Task prompt
According to the article on infinite scroll and pagination in headless browsers, which approach is described as the most robust?

Selected excerpt
::::::::::

Handling Infinite Scroll & Pagination in Headless Browsers
Learn how to reliably handle infinite scroll, cursor-based pagination, and dynamic rendering for autonomous AI web scraping agents using headless browsers.
TL;DR
To handle infinite scroll and pagination in headless browsers, you must synchronize programmatic scrolling or button clicking with network idle events and DOM updates to ensure complete data extraction. Intercepting the underlying XHR/Fetch API requests is the most robust approach, but when that fails, carefully timed JavaScript execution simulating user scrolling combined with smart rendering provides a reliable fallback for autonomous AI agents.
The Challenge of Dynamic Content Loading
Modern web applications rarely load all content simultaneously. Instead, they rely on single-page application (SPA) architectures, infinite scrolling, or "Load More" buttons to fetch data asynchronously. For autonomous AI agents tasked with reading public data feeds, e-commerce product grids, or article archives, standard static HTML fetching fails because the required content is trapped behind client-side JavaScript execution.

::::::::::

Record excerpts
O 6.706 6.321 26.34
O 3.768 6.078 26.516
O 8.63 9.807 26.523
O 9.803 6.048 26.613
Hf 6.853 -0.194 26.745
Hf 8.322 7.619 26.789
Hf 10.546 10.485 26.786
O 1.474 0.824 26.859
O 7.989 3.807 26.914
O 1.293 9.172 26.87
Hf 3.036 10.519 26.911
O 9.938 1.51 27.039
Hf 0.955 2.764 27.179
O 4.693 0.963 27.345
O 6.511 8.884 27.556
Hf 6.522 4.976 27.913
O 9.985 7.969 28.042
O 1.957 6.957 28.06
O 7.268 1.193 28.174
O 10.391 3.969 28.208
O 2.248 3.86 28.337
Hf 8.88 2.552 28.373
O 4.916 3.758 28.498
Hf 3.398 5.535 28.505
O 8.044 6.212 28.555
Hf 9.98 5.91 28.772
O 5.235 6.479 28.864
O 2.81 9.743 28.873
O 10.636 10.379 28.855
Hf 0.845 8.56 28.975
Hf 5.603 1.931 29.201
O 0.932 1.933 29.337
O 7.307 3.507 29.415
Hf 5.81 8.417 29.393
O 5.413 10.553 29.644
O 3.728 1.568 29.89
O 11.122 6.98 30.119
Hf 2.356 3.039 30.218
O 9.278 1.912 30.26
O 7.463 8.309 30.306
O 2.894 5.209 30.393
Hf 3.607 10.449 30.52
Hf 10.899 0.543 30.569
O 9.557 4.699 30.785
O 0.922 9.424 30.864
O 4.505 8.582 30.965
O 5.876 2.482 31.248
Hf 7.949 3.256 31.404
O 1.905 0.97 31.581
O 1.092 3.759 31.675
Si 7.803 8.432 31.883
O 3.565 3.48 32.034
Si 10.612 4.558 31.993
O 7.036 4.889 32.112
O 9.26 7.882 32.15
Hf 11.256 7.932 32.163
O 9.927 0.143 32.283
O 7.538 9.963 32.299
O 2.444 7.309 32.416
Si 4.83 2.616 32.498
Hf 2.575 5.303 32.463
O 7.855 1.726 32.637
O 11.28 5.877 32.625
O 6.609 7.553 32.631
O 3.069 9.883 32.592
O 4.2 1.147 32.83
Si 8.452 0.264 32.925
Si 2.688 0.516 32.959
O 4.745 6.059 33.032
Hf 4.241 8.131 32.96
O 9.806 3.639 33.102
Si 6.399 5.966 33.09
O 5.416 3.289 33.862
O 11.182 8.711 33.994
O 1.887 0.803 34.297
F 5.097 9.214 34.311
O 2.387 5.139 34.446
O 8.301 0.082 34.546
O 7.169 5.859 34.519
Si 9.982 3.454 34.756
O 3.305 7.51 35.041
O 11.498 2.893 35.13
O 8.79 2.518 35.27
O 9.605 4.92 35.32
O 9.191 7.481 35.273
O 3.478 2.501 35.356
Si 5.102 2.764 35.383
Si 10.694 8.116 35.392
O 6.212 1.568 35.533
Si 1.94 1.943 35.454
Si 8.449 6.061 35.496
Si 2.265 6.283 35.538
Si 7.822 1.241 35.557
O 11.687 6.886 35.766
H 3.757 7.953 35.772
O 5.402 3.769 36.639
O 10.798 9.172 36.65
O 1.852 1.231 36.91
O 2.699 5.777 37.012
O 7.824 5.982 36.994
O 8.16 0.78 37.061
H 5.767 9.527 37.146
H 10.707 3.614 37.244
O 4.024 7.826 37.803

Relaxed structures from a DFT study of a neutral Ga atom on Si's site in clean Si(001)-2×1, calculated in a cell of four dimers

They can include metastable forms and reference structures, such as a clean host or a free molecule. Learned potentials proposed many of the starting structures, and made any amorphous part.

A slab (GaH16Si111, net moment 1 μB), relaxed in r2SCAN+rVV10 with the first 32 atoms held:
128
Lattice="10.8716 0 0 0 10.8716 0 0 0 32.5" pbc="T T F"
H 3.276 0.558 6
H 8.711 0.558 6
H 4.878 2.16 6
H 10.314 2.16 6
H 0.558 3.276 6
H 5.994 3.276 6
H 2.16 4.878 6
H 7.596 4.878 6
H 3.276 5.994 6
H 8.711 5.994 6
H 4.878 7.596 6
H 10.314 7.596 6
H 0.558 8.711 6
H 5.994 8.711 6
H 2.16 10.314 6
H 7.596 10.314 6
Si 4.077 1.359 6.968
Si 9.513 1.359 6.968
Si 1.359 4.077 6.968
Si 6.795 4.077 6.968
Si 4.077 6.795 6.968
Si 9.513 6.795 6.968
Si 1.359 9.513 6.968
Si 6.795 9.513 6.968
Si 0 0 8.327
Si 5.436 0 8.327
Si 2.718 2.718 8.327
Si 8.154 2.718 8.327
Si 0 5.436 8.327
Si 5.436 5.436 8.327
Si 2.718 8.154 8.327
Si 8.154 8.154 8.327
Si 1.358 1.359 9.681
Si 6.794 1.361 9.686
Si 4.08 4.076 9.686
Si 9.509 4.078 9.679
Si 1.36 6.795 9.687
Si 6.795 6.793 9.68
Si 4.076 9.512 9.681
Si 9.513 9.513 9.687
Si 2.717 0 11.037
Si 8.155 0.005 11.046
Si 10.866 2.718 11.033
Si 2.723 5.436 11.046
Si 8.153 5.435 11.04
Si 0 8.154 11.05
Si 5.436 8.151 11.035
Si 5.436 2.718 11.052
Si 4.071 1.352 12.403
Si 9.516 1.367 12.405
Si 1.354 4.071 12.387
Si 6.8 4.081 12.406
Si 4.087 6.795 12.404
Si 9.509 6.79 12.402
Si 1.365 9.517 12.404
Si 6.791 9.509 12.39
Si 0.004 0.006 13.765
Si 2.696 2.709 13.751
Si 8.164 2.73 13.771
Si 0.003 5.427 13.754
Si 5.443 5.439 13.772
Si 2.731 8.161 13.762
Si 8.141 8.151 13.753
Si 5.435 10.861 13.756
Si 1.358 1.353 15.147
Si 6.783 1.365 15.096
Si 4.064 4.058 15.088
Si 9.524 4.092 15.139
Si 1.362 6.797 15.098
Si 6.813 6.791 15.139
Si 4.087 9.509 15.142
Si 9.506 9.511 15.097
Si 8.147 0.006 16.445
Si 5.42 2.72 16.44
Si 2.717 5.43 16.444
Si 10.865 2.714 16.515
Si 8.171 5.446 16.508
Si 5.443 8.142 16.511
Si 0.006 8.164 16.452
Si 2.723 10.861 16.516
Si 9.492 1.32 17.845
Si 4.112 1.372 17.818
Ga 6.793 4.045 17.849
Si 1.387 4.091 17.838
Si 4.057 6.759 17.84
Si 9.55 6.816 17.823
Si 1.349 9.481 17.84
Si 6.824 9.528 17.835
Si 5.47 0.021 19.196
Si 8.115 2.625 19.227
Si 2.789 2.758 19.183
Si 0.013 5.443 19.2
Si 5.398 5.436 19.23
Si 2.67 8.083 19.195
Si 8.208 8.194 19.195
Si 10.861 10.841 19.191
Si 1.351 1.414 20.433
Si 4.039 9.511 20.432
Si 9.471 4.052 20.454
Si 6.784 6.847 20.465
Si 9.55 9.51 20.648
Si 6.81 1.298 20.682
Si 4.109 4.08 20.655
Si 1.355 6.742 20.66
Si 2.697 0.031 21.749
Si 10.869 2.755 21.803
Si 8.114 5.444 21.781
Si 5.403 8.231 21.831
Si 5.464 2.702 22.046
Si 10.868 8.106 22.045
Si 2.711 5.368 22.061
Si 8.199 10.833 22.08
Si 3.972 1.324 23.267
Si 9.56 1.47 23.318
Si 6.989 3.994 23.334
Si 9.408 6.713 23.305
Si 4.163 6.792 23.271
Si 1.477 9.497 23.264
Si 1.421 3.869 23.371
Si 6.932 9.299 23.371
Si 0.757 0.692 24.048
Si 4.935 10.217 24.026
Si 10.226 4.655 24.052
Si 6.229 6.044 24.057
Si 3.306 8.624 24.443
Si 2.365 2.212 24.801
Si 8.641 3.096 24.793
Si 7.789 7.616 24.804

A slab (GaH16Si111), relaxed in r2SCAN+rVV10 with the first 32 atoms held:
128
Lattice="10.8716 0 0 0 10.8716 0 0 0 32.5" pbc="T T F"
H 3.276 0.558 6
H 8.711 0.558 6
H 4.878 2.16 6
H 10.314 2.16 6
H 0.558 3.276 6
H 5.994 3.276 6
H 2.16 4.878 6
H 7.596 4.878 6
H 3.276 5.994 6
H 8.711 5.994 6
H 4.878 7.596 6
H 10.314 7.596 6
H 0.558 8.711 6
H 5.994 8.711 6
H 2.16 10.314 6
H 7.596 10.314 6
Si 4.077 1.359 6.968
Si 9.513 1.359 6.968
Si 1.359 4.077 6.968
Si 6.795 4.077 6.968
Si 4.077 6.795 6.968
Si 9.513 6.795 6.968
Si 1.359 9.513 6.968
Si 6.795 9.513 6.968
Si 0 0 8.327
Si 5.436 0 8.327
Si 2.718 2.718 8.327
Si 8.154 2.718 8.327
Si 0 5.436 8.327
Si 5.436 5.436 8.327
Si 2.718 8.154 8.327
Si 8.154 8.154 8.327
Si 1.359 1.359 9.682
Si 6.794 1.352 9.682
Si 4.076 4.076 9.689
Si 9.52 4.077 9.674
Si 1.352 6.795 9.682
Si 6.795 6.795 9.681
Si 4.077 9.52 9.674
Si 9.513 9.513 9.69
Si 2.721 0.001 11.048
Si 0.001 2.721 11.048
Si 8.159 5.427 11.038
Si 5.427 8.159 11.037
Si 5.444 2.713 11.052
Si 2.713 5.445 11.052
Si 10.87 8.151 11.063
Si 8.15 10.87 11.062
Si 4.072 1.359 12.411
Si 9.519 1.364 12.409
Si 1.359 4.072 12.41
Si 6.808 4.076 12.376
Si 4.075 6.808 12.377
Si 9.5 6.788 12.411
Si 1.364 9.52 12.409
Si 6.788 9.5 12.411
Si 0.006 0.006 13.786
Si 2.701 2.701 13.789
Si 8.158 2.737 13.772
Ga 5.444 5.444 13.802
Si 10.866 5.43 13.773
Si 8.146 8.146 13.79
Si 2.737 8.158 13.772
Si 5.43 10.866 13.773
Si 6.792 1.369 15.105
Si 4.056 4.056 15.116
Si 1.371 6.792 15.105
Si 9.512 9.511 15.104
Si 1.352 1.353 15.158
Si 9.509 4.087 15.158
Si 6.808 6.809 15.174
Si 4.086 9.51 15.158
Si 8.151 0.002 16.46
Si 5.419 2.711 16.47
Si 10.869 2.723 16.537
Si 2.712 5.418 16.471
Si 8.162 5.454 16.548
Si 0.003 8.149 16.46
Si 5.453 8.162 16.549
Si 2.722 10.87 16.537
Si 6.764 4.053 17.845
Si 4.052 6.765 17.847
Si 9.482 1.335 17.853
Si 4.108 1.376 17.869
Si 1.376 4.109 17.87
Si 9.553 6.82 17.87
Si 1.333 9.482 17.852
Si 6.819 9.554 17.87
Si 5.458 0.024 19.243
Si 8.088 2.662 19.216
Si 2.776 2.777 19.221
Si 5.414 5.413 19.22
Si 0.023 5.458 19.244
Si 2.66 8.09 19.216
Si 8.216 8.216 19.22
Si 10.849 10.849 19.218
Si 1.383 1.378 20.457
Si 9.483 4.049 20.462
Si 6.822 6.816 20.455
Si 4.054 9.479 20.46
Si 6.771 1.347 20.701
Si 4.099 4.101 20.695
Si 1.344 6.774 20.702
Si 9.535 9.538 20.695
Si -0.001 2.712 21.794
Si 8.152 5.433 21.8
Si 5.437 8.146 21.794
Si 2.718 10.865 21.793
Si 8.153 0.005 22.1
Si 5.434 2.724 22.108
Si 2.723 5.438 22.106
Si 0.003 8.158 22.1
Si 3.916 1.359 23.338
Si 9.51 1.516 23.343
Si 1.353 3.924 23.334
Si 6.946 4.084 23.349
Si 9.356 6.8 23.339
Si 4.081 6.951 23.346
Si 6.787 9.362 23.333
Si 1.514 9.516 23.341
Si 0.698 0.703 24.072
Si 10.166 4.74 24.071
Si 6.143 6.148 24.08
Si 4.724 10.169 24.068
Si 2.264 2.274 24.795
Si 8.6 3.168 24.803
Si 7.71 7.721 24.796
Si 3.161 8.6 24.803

::::::::::

Answer section
Intercepting the underlying XHR/Fetch API requests.